The report was based on research conducted in collaboration with the Stockholm Environment Institute (SEI) and assessed consumption emissions of different income groups in 2019. The data showed that people in the bottom 99 percent emit an average of 4.1 tons of carbon per year, while individuals in the top 20 billionaires emit an average of 8,194 tons of greenhouse gases per year, including about 5,959 tons of carbon dioxide.
Oxfam stated that this gap between rich and poor is only widening due to climate change, which is exacerbating inequality both within and between countries.
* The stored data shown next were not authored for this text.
mean energy, so the Huang–Rhys factor is a lower bound. By these energies so much of what the capture frees goes to phonons that it would hardly give light, so its peak and width are only for information. This hybrid's light, as it's calculated here, wasn't checked against measurement.", "The charge −1 is stable by only 0.12 eV, which is within this method's error, so it may not be stable at all. In the study in r²SCAN, the last hole at a charge of +1 is bound hardly more deeply, if at all, than one that traps itself in the perfect crystal, which gains 0.19 eV with its self-interaction avoided. So it may belong or pass to the host, and that charge may not be stable. HSE06 often makes so wide a gap too narrow, by a few tenths of an eV or, in the widest, by over 2 eV, so levels may lie further from one edge or both than is given, and one just inside the true gap may be missed.", "Each charge's spin was chosen at a k-point that splits degenerate levels, and in PBEsol unless another came close there, so a higher one may be the true one."], "on DD-RSH-CAM": ["Our DFT code then relaxed the perfect cell and seven of the defect's structures in DD-RSH-CAM, on the same lattice. The perfect cell's atoms moved by up to 0.01 Å, which gained 0.02 eV, and the defect's structures were given the same moves beforehand. The valence-band top is the perfect cell's highest level, moved by DD-RSH-CAM's step from its k-point to the true top. The gap of 4.14 eV is DD-RSH-CAM's by our DFT code on r²SCAN's structure, plus the 0.02 eV by which relaxing widened it at the cell's k-point. DD-RSH-CAM's share of exact exchange falls from 100% at short range to 24% at long range, which is the inverse of the crystal's electronic permittivity, and is half way between at 0.3 Å.", "At each 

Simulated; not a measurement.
{"property": "adsorption energy", "adsorbate": "Zr(OEt)4", "adsorbate_name": "tetraethoxozirconium", "adsorbate_formula": "C8H20O4Zr", "surface": "bare Cu(111)", "series": ["Adsorption of compounds of Zr on bare Cu(111), changing the ligands", "Adsorption of the compounds M(OEt)4 on bare Cu(111), changing the central atom M", "Adsorption of Zr(OEt)4 on the metals, nitrides and oxides that meet in selective deposition, changing the surface"], "definition": "The energy of the slab with one adsorbate, less those of the relaxed clean slab and the free adsorbate, so that a negative one means binding. It has no zero-point, thermal or spin–orbit term.", "method": "Plane-wave PAW DFT, with a dipole correction and Gaussian smearing of 0.2 eV, extrapolated to none. r²SCAN+rVV10 relaxed the slabs at a cutoff of 570 eV with a shifted 2×2 mesh, and their energies are single points with a shifted 3×3 mesh. rev-vdW-DF2 and vdW-DF2 each relaxed the lowest structure and its references again, with no search of its own (so a looser form may be lower in it) and with the slab scaled to its own lattice, at 510 eV (570 for vdW-DF2). The free adsorbate is in a box, at Γ with 0.01 eV of smearing, relaxed from a conformer that the learned potential OrbMol chose. The DFT code's cutoffs are the middle of a smooth edge, and its single points have its search for lower electronic states. The slab's runs have no spin.", "slab": "The slab was cut from the bulk crystal, with 4 atomic layers. The lowest 2 are held at the bulk's places. Its pattern was then repeated in a wider cell. Its cell has 108 Cu, and one adsorbate on one side, which is 0.67 per nm².", "search": "The learned potential PET-MAD with D3 and another learned potential proposed poses from 240 starts and 48 further moves. DFT took a few steps in 10 trials, and went on to relax 4. The search was for the whole molecule, and didn't look for its reactions, whose products may lie much lower. Starts were put in contact, so a barrier may lie between the gas and a structure here.", "known_errors": "Against 16 measured energies of NH₃ and small organic molecules on Cu, Ag, Au and Pt, r²SCAN+rVV10 failed our check. It missed them by 0.22 eV on average (31% of their mean), always binding too strongly, and changes between like cases by 0.22 eV (42%). The other methods' errors in the energies were 11% in rev-vdW-DF2, 34% in vdW-DF2 and 55% in RPBE (4 cases). None of those adsorbates had Zr. Against the RPA on its own structures, on Cu, Ru, Mo and TiN, r²SCAN+rVV10 bound molecules more strongly by 0.42 eV on average (44%, in 38 cases), and atoms and radicals by 0.45 eV (12%, in 17). rev-vdW-DF2 did so by 21% and 13%. In 70 random cases, two searches that were at least as thorough as this one differed by over 0.05 eV in five (by up to 1.2 eV, or about 50%), and in a sixth only one of them found a minimum with the molecule whole. So a lower structure is missed in a few per cent or more. In 25 cases, 1.3 to 2 times the area moved the energy by 0.02 eV on average (1%), and 0.19 at most. On ten metallic faces two more held layers moved CO's and O's energies by 0.06 eV on average (2%), and by 0.13 at most.", "notes": ["The energies count from a single molecule, but its vapour can be largely dimers or larger clusters, from which it would bind less strongly."], "adsorption_energy_eV": {"r²SCAN+rVV10": -1.85, "rev-vdW-DF2": -1.31, "vdW-DF2": -0.78}, "agreement": "The 3 functionals agree on the sign. They span 1.07 eV, or 58% of r²SCAN+rVV10's value.", "log10_of_the_desorption_rate_per_s": {"about": "Only an estimate, which takes the binding energy for the barrier. Its prefactor of 1e16 per second is assumed, and could be off by two or three powers of ten. Each 0.1 eV of error in the energy is about another, and r²SCAN+rVV10 mostly binds too strongly, so the true rate is probably higher, and may lie outside the range. A reaction may come first.", "150 °C": {"r²SCAN+rVV10": -6, "range_over_the_functionals": [-6, 7]}, "300 °C": {"r²SCAN+rVV10": 0, "range_over_the_functionals": [0, 9]}}, "in_r²SCAN+rVV10": {"geometry": {"about": "A bond here is a distance within 0.4 Å of the sum of two covalent radii, or 0.3 Å with H.", "binding": "Its Zr is bonded to 2 Cu of the surface; 2 of its O are each bonded to 1 Cu of the surface.", "bonds_to_the_surface": {"adsorbate Zr (which had bonds to 4 O) to surface Cu": {"ang": [2.94, 3.13], "bond_index_ICOBI": [0.19, 0.14]}, "adsorbate O (which had bonds to 1 C and 1 Zr) to surface Cu": {"ang": [2.01, 2.02], "bond_index_ICOBI": [0.16, 0.16]}}, "height_of_its_lowest_O_over_the_outermost_Cu_ang": 2.14, "its_most_changed_bonds_free_and_adsorbed_ang": {"Zr–O": [[1.935, 2.083], [1.935, 2.08], [1.935, 1.914], [1.935, 1.927]], "C–O": [[1.398, 1.429], [1.398, 1.428], [1.398, 1.408], [1.398, 1.408]]}, "largest_move_in_the_slab_but_for_H_ang": {"Cu": 0.15}, "shortest_distance_to_its_periodic_images_ang": 4.57}, "parts_of_the_energy_eV": {"straining_the_slab": 0.14, "straining_the_adsorbate": 1.1, "between_its_periodic_images_without_the_slab": -0.01, "joining_the_two_in_those_shapes": -3.08}, "rVV10's_term_within_the_whole_eV": -1.06, "bader_charges_e": {"net_on_the_adsorbate's_atoms": -0.08, "at_its_closest_bonds_before_and_after": {"adsorbate O (which had bonds to 1 C and 1 Zr)": [-1.26, -1.22], "adsorbate Zr (which had bonds to 4 O)": [2.62, 2.52], "surface Cu": [-0.03, -0.21]}}, "dipole_of_the_free_adsorbate_debye": 0.02, "work_function_clean_and_covered_eV": [4.94, 4.04], "d_band_centre_of_the_clean_site_from_the_fermi_level_eV": {"Cu": -2.6}, "other_relaxed_structures": [{"binding": "Its Zr is bonded to 2 Cu of the surface; 1 of its O is bonded to 1 Cu of the surface; 1 of its O is bonded to 2 Cu of the surface.", "closest_bonds": ["adsorbate Zr (which had bonds to 4 O) to surface Cu, 2.72 Å", "adsorbate O (which had bonds to 1 C and 1 Zr) to surface Cu, 2.02 Å"], "energy_from_the_same_zero_eV": -1.83}], "structure": {"about": "In Å, from the slab's nearest atom, with z along the outward normal.", "cell_ang": [[13.081, 0.0, 0.0], [-6.541, 11.329, 0.0], [0.0, 0.0, 30.0]], "adsorbate": ["Zr 0.87 2.05 2.53", "C 0.42 -1.86 3.21", "C -0.51 -0.70 2.95", "O 0.07 0.20 2.00", "H 1.39 -1.51 3.58", "H -0.01 -2.54 3.96", "H 0.60 -2.44 2.30", "H -1.47 -1.05 2.55", "H -0.71 -0.15 3.88", "C 4.13 0.57 3.50", "C 3.10 0.87 4.57", "O 1.92 1.41 4.01", "H 4.40 1.47 2.95", "H 3.75 -0.16 2.78", "H 5.04 0.16 3.95", "H 3.49 1.58 5.30", "H 2.83 -0.04 5.12", "C 2.15 5.65 3.22", "C 2.94 4.41 2.89", "O 2.22 3.55 2.01", "H 1.94 6.23 2.31", "H 1.19 5.39 3.68", "H 2.70 6.29 3.91", "H 3.17 3.84 3.80", "H 3.89 4.67 2.41", "C -2.96 2.35 3.44", "C -1.94 3.46 3.37", "O -0.63 2.95 3.30", "H -2.87 1.70 2.56", "H -2.81 1.74 4.33", "H -3.97 2.75 3.45", "H -2.13 4.09 2.48", "H -2.01 4.11 4.25"], "nearest_atoms_of_the_slab": ["Cu 0.00 0.00 0.00", "Cu 2.17 3.77 0.01", "Cu 2.18 6.31 -0.15", "Cu 0.00 -2.54 -0.16", "Cu 4.38 5.05 -0.16", "Cu -2.19 3.78 -0.14", "Cu -2.21 -1.27 -0.15", "Cu -2.21 1.26 -0.16", "Cu -0.02 2.53 -0.23", "Cu 4.36 -0.01 -0.14", "Cu 2.19 1.25 -0.20", "Cu 2.20 -1.28 -0.16", "Cu -4.37 2.52 -0.14", "Cu 2.18 -3.79 -0.15", "Cu 4.39 2.50 -0.15", "Cu -0.03 5.04 -0.15", "Cu -0.01 7.55 -0.15", "Cu -2.19 6.29 -0.14", "Cu -4.37 -0.01 -0.14", "Cu 2.17 8.81 -0.14", "Cu -4.37 5.03 -0.14", "Cu 0.00 -5.04 -0.14", "Cu 4.36 7.55 -0.14", "Cu 6.54 1.25 -0.14", "Cu 6.54 3.77 -0.14", "Cu 4.36 -2.52 -0.14"]}}, "as_the_other_functionals_relaxed_it": {"rev-vdW-DF2": {"lattice_longer_by_percent": 1.3, "bond_from_its_Zr_to_Cu_ang": 2.98}, "vdW-DF2": {"lattice_longer_by_percent": 5.4, "bond_from_its_Zr_to_Cu_ang": 3.15}}, "orbital_levels_from_the_vacuum_eV": {"about": "An empty level within 1.2 eV of the vacuum is left out.", "r²SCAN+rVV10": {"free_adsorbate": {"highest_filled": -6.2}}}, "runs_below": "They are those on the slab with its adsorbate, and any that ran out of memory. The references' had like inputs, and are left out with their warnings. The first steps were stopped after six on purpose, which the DFT code can call a failure.", "run_times": ["relaxations with a learned potential, and not DFT (141 atoms): 59 s on one shared H100.", "search for poses with the learned potential PET-MAD-S 1.6.0 and D3 (141 atoms): 2,411 s on 16 vCPUs (AMD EPYC).", "r²SCAN+rVV10 first steps from several poses in the DFT code, 3 runs (141 atoms): 1,365 to 3,175 s each on 8 vCPUs (AMD EPYC, Intel Xeon).", "r²SCAN+rVV10 relaxation, 4 runs (141 atoms): 279 to 2,179 s each on 8 vCPUs (AMD EPYC).", "r²SCAN+rVV10 single point, 3 runs (141 atoms): 573 to 1,075 s each on 16 vCPUs (AMD EPYC).", "rev-vdW-DF2 relaxation (141 atoms): 408 s on 8 vCPUs (AMD EPYC).", "rev-vdW-DF2 single point (141 atoms): 98 s on 32 vCPUs (AMD EPYC).", "run in the DFT code that needed more memory: 133 s on 8 vCPUs (AMD EPYC).", "vdW-DF2 relaxation (141 atoms): 1,030 s on 16 vCPUs (AMD EPYC).", "vdW-DF2 single point (141 atoms): 150 s on 32 vCPUs (AMD EPYC)."]}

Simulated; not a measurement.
{"conductor": "RhSi (MnP type)", "space_group": "Pnma", "grain_boundary": "asymmetric 42° boundary (5 -1 2)/(2 -1 -1)", "series": ["Asymmetric high-angle grain boundaries in RhSi (MnP type)"], "method_of_the_energies": "Plane-wave PAW DFT in our DFT code, at 0 K, without vibrations or spin–orbit coupling. The periodic cell has 260 atoms, and two boundaries about 16 Å apart, which an inversion makes alike. r²SCAN relaxed its atoms (to 0.015 eV/Å, on a coarser mesh, and without the program's test for saddles) and its third vector. The energies are single points on a mesh of 18 k-points in the whole zone, with a Gaussian smearing of 0.15 eV extrapolated to none, and with the search for lower electronic states on. Those in PBEsol and RPBE are on r²SCAN's structures, scaled evenly to each method's own bulk volume. The plane waves fade out smoothly around 450 eV in r²SCAN, 450 eV in PBEsol and 450 eV in RPBE. The boundary's energy is the excess over the perfect crystal, strained as each grain is, on the same k-points in the plane, so that much of their error cancels.", "method_of_the_resistance": "Landauer transmission at zero bias between two semi-infinite perfect crystals, from plane-wave PAW DFT in our DFT code, in r²SCAN, PBEsol and LAK (the meta-GGA of Lebeda, Aschebrock and Kümmel), all on one structure. The junction's potential comes from a slab of 376 atoms, with about 15 Å or more of each crystal, k-points that span 38 Å or more, a Gaussian smearing of 0.1 eV and no search for lower electronic states. Each crystal's potential comes from a bulk run of its own. The plane waves fade out smoothly around 450 eV in r²SCAN, 360 eV in PBEsol and 570 eV in LAK. The conductance per area, G, is averaged over the electrons' energies at 300 K, with the 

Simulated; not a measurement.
{"formula": "ZnTiF6·6H2O", "space_group": "R-3", "property": "phonon spectrum", "method": {"name": "harmonic phonons by finite displacements in r²SCAN+rVV10", "program": "The DFT code for the forces and phonopy 4.13 for the interpolation, with our own scripts for the force constants and sums", "known_error": "In our tests of r²SCAN on insulators without moments, the highest optical frequency at Γ, without any longitudinal shift, was typically 1.3% from the measured one (91 crystals) and the entropy at 298 K 1.2% (62), with nine in ten within about 6 and 4%, but one soft polar mode was 30% too low."}, "notes": ["The force constants are from frozen waves at 4 distinct wavevectors, on a superlattice that is at least 12 Å across.", "The LO–TO splitting is from Born charges and ε∞ found by perturbation theory with r²SCAN.", "The optical frequencies at Γ are without the shift of the longitudinal modes.", "The sums over the modes are given whether or not the crystal survives to each temperature, and leave out anharmonicity and thermal expansion.", "The low modes, which move whole molecules or free atoms against one another, weren't tested against measurement.", "An instability between the calculated wavevectors could be missed, as could a weak one to a uniform strain.", "The Debye temperature is that of a Debye spectrum with the same mean frequency, and can lie far from the usual one, which rests on the sound waves.", "The dispersion's lines are in the reciprocal axes of the conventional cell, and run from Γ up to the wave that doubles the primitive cell. A point with * is interpolated, which is least sure for the lowest branches, and can make a real mode imaginary. At ζ = 0 the longitudinal modes have their shift for that direction.", "Wavevectors q are in the reciprocal axes of the conventional cell.", "The remaining notes are on the crystal's structure and ground state.", "In a wide-gap oxide of Ti, V, Nb, Ta, Mo or W, the gap in r²SCAN+rVV10 is typically 0 to 15% below the measured edge of absorption, by our tests."], "caution": "Some of these results are doubtful; see the notes after them.", "values": {"has_imaginary_modes": null, "highest_frequency_cm-1": 3711, "optical_frequencies_at_gamma_cm-1": [59, 84, 84, 90, 90, 113, 132, 139, 139, 140, 146, 146, 155, 168, 168, 205, 208, 208, 217, 236, 236, 260, 260, 261, 288, 288, 301, 306, 306, 348, 348, 351, 388, 432, 454, 454, 465, 465, 500, 500, 512, 512, 528, 534, 576, 583, 583, 604, 633, 633, 668, 715, 715, 717, 717, 755, 776, 1601, 1607, 1615, 1615, 1627, 1627, 3560, 3560, 3565, 3565, 3584, 3616, 3620, 3622, 3646, 3646, 3651, 3651], "highest_longitudinal_frequency_at_gamma_cm-1": 3683, "frequencies_at_zone_boundary_cm-1": {"q = (0, 1/2, 1)": [19, 43, 51, 57, 69, 78, 94, 94, 116, 123, 127, 137, 140, 146, 148, 155, 159, 186, 198, 203, 217, 227, 235, 237, 263, 275, 276, 280, 282, 283, 297, 306, 349, 369, 371, 380, 437, 444, 445, 472, 490, 501, 511, 514, 529, 550, 566, 574, 594, 595, 619, 631, 639, 650, 707, 717, 730, 738, 754, 768, 1606, 1608, 1614, 1618, 1625, 1625, 3562, 3564, 3569, 3577, 3583, 3594, 3620, 3620, 3646, 3648, 3651, 3699], "q = (0, 0, 3/2)": [25, 72, 72, 72, 72, 84, 90, 104, 107, 107, 110, 110, 151, 153, 153, 159, 159, 161, 202, 202, 207, 223, 223, 259, 262, 262, 282, 282, 286, 297, 300, 300, 363, 363, 374, 375, 431, 431, 468, 468, 478, 529, 529, 534, 534, 534, 534, 582, 602, 602, 619, 624, 624, 647, 714, 714, 734, 734, 741, 764, 1608, 1608, 1612, 1623, 1623, 1623, 3569, 3572, 3572, 3573, 3573, 3584, 3629, 3629, 3633, 3633, 3655, 3711], "q = (1/2, 0, 1/2)": [30, 55, 56, 60, 72, 84, 96, 97, 103, 110, 124, 136, 144, 158, 159, 162, 165, 177, 199, 207, 211, 212, 231, 242, 256, 271, 273, 281, 294, 295, 299, 307, 345, 348, 375, 384, 439, 453, 454, 464, 480, 490, 503, 519, 531, 545, 561, 573, 584, 591, 608, 646, 657, 666, 710, 718, 721, 729, 766, 769, 1605, 1611, 1613, 1617, 1624, 1626, 3558, 3561, 3571, 3575, 3583, 3603, 3630, 3631, 3633, 3645, 3657, 3685]}, "dispersion_cm-1": {"(ζ, 0, 0)": {"ζ = 0": [0, 0, 0, 59, 84, 84, 90, 93, 113, 132, 139, 139, 140, 146, 153, 155, 168, 169, 205, 208, 212, 217, 236, 236, 260, 260, 261, 288, 296, 301, 306, 306, 348, 351, 363, 388, 432, 454, 465, 465, 477, 500, 512, 512, 528, 534, 545, 576, 583, 604, 633, 633, 668, 673, 715, 715, 717, 731, 755, 776, 1601, 1607, 1615, 1618, 1627, 1627, 3560, 3560, 3565, 3575, 3584, 3616, 3621, 3622, 3646, 3646, 3651, 3683], "ζ = 3/4*": [28, 50, 56, 61, 73, 78, 90, 95, 109, 121, 129, 133, 143, 148, 150, 157, 165, 168, 201, 207, 213, 222, 230, 250, 264, 272, 276, 281, 286, 290, 295, 302, 357, 360, 369, 383, 436, 440, 455, 463, 483, 506, 513, 522, 532, 550, 564, 571, 584, 595, 610, 638, 643, 652, 709, 714, 730, 736, 756, 767, 1606, 1608, 1612, 1621, 1623, 1626, 3562, 3563, 3569, 3578, 3580, 3596, 3620, 3620, 3646, 3649, 3650, 3699], "ζ = 3/2": [19, 43, 51, 57, 69, 78, 94, 94, 116, 123, 127, 137, 140, 146, 148, 155, 159, 186, 198, 203, 217, 227, 235, 237, 263, 275, 276, 280, 282, 283, 297, 306, 349, 369, 371, 380, 437, 444, 445, 472, 490, 501, 511, 514, 529, 550, 566, 574, 594, 595, 619, 631, 639, 650, 707, 717, 730, 738, 754, 768, 1606, 1608, 1614, 1618, 1625, 1625, 3562, 3564, 3569, 3577, 3583, 3594, 3620, 3620, 3646, 3648, 3651, 3699]}, "(ζ, ζ, 0)": {"ζ = 0": [0, 0, 0, 59, 84, 84, 90, 93, 113, 132, 139, 139, 140, 146, 153, 155, 168, 169, 205, 208, 212, 217, 236, 236, 260, 260, 261, 288, 296, 301, 306, 306, 348, 351, 363, 388, 432, 454, 465, 465, 477, 500, 512, 512, 528, 534, 545, 576, 583, 604, 633, 633, 668, 673, 715, 715, 717, 731, 755, 776, 1601, 1607, 1615, 1618, 1627, 1627, 3560, 3560, 3565, 3575, 3584, 3616, 3621, 3622, 3646, 3646, 3651, 3683], "ζ = 1/3*": [24, 41, 49, 58, 72, 82, 88, 93, 113, 123, 129, 132, 146, 152, 153, 158, 160, 179, 197, 207, 212, 223, 231, 241, 262, 270, 278, 279, 286, 291, 297, 307, 349, 365, 367, 384, 436, 445, 449, 470, 486, 501, 511, 515, 519, 550, 568, 579, 582, 604, 614, 633, 651, 655, 708, 716, 727, 733, 763, 766, 1605, 1607, 1615, 1618, 1625, 1627, 3562, 3564, 3567, 3577, 3580, 3601, 3620, 3620, 3646, 3648, 3651, 3695], "ζ = 1/2": [19, 43, 51, 57, 69, 78, 94, 94, 116, 123, 127, 137, 140, 146, 148, 155, 159, 186, 198, 203, 217, 227, 235, 237, 263, 275, 276, 280, 282, 283, 297, 306, 349, 369, 371, 380, 437, 444, 445, 472, 490, 501, 511, 514, 529, 550, 566, 574, 594, 595, 619, 631, 639, 650, 707, 717, 730, 738, 754, 768, 1606, 1608, 1614, 1618, 1625, 1625, 3562, 3564, 3569, 3577, 3583, 3594, 3620, 3620, 3646, 3648, 3651, 3699]}, "(0, 0, ζ)": {"ζ = 0": [0, 0, 0, 59, 84, 84, 90, 90, 123, 139, 139, 140, 142, 146, 146, 155, 168, 168, 205, 208, 208, 220, 236, 236, 260, 260, 277, 288, 288, 301, 306, 306, 348, 348, 359, 388, 435, 454, 454, 465, 465, 500, 500, 512, 512, 528, 534, 583, 583, 604, 633, 633, 639, 685, 715, 715, 717, 717, 772, 776, 1601, 1613, 1615, 1615, 1627, 1627, 3560, 3560, 3565, 3565, 3589, 3616, 3622, 3646, 3646, 3651, 3651, 3676], "ζ = 3/4*": [33, 51, 51, 70, 70, 73, 96, 96, 111, 117, 131, 131, 147, 153, 153, 158, 158, 160, 202, 210, 210, 230, 230, 244, 267, 267, 286, 286, 287, 290, 290, 295, 358, 358, 360, 387, 444, 444, 456, 461, 461, 518, 518, 528, 528, 530, 556, 577, 577, 594, 611, 641, 641, 658, 711, 711, 733, 733, 759, 772, 1606, 1611, 1611, 1619, 1624, 1624, 3559, 3559, 3576, 3579, 3579, 3600, 3623, 3623, 3642, 3653, 3653, 3691], "ζ = 3/2": [25, 72, 72, 72, 72, 84, 90, 104, 107, 107, 110, 110, 151, 153, 153, 159, 159, 161, 202, 202, 207, 223, 223, 259, 262, 262, 282, 282, 286, 297, 300, 300, 363, 363, 374, 375, 431, 431, 468, 468, 478, 529, 529, 534, 534, 534, 534, 582, 602, 602, 619, 624, 624, 647, 714, 714, 734, 734, 741, 764, 1608, 1608, 1612, 1623, 1623, 1623, 3569, 3572, 3572, 3573, 3573, 3584, 3629, 3629, 3633, 3633, 3655, 3711]}}, "density_of_states": {"bin_width_cm-1": 200, "percent_of_modes": [24, 22, 17, 14, 0, 0, 0, 0, 8, 0, 0, 0, 0, 0, 0, 0, 0, 7, 8]}, "mean_frequency_cm-1": 951, "mean_frequency_by_element_cm-1": {"Zn": 161, "Ti": 358, "O": 399, "H": 1681, "F": 275}, "debye_temperature_of_the_mean_frequency_K": 1825, "widest_gap_cm-1": 1931, "branch_groups": [{"branches": 32, "range_cm-1": [0, 308], "kinetic_energy_percent": {"O": 41, "F": 41}}, {"branches": 4, "range_cm-1": [345, 389], "kinetic_energy_percent": {"O": 70, "Zn": 13, "H": 12}}, {"branches": 18, "range_cm-1": [431, 685], "kinetic_energy_percent": {"H": 62, "F": 26}}, {"branches": 6, "range_cm-1": [707, 777], "kinetic_energy_percent": {"H": 92}}, {"branches": 6, "range_cm-1": [1601, 1627], "kinetic_energy_percent": {"H": 93}}, {"branches": 11, "range_cm-1": [3558, 3657], "kinetic_energy_percent": {"H": 94}}, {"branches": 1, "range_cm-1": [3676, 3711], "kinetic_energy_percent": {"H": 93}}], "zero_point_energy_meV_per_atom": 176.9, "vibrational_free_energy_meV_per_atom": {"50 K": 177, "100 K": 175, "200 K": 166, "298 K": 152, "600 K": 80, "1000 K": -60}, "vibrational_entropy_J_per_K_mol_atoms": {"50 K": 1.9, "100 K": 5.1, "200 K": 11.4, "298 K": 16.7, "600 K": 28.4, "1000 K": 38.3}, "isochoric_heat_capacity_J_per_K_mol_atoms": {"50 K": 3.0, "100 K": 6.6, "200 K": 11.7, "298 K": 14.7, "600 K": 18.4, "1000 K": 20.5}, "isochoric_specific_heat_at_298_K_J_per_g_K": 1.14, "mean_on_site_force_constant_N_per_m": {"Zn": 166, "Ti": 509, "O": 597, "H": 278, "F": 123}, "rms_displacement_along_one_axis_at_298_K_Å": null, "rms_displacement_along_one_axis_at_0_K_Å": null, "rms_displacement_by_axis_at_298_K_Å": null}, "structure": {"cell": {"a": 9.463, "c": 9.656}, "sites": [["Zn", "3a", 0, 0, 0], ["Ti", "3b", 0, 0, 0.5], ["O", "18f", -0.0034, 0.18, 0.1202], ["H", "18f", 0.0367, 0.8407, 0.7832], ["H", "18f", 0.0906, 0.289, 0.1113], ["F", "18f", 0.1011, 0.9147, 0.6116]], "relaxed_in": "r²SCAN+rVV10", "starting_structure": "a measured one from the Crystallography Open Database"}, "ground_state": {"method": "r²SCAN+rVV10", "program": "dft", "energy_above_hull_meV_per_atom": 0, "magnetic_order": "none"}, "notes_on_the_results": {"notes": ["The mode of 19 cm⁻¹ at q = (0, 1/2, 1) is within the calculation's noise of zero, and so might be imaginary.", "The zone's boundary is listed only where a wave doubles the cell. The softest mode there has 84% of its kinetic energy on F and 13% on O, and moves the atoms mostly perpendicular to c. F moves furthest.", "A mode at Γ or on the zone's boundary is too soft, beside the calculation's noise, to be sure of its frequency or that it's real, so the displacements are unsettled and may be far off, and the sums at 50 to 200 K are less sure than the rest.", "The remaining notes are on the crystal's structure and ground state.", "The crystal's relaxation moved far from the starting structure.", "Its volume ends 5% smaller than in the measured structure from which it began. The calculation leaves out thermal and zero-point expansion."]}, "run_times": {"this_property": ["r²SCAN+rVV10 single point (26 atoms, 4×4×4 k-mesh): 36 s on 4 vCPUs (Intel Xeon).", "r²SCAN+rVV10 single point, 122 runs: from 7 s (26 atoms, 4×4×4 k-mesh) to 61 s (52 atoms, 32 k-points) on 16 vCPUs, summing to 45 min.", "r²SCAN DFPT permittivity and Born charges with their ground state (26 atoms, 54 k-points, further k-points of its own for the field's response): 18 s on 16 vCPUs (Intel Xeon).", "phonopy, phonon spectrum and thermal properties from given force constants (26 atoms): 7 s on 4 vCPUs (AMD EPYC).", "phonopy, phonon density of states from given force constants (26 atoms): 4 s on 4 vCPUs (AMD EPYC).", "phonopy, phonon dispersion from given force constants (26 atoms): 2 s on 4 vCPUs (AMD EPYC).", "Together these used 12 vCPU-hours."]}}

The organization calculated that a tax on the incomes of the richest 1 percent would reduce CO₂ emissions by more than the UK’s total emissions and raise $6.4 trillion annually to support renewable energy transition efforts.
According to Behar, interim director at Oxfam International, “For years we have been fighting to end our reliance on fossil fuels to save millions of lives and protect our planet. However, it is clear that this is impossible until we also end the era of extreme wealth.” He added that “It’s time for governments to take bold action to address climate change and promote greater equality.”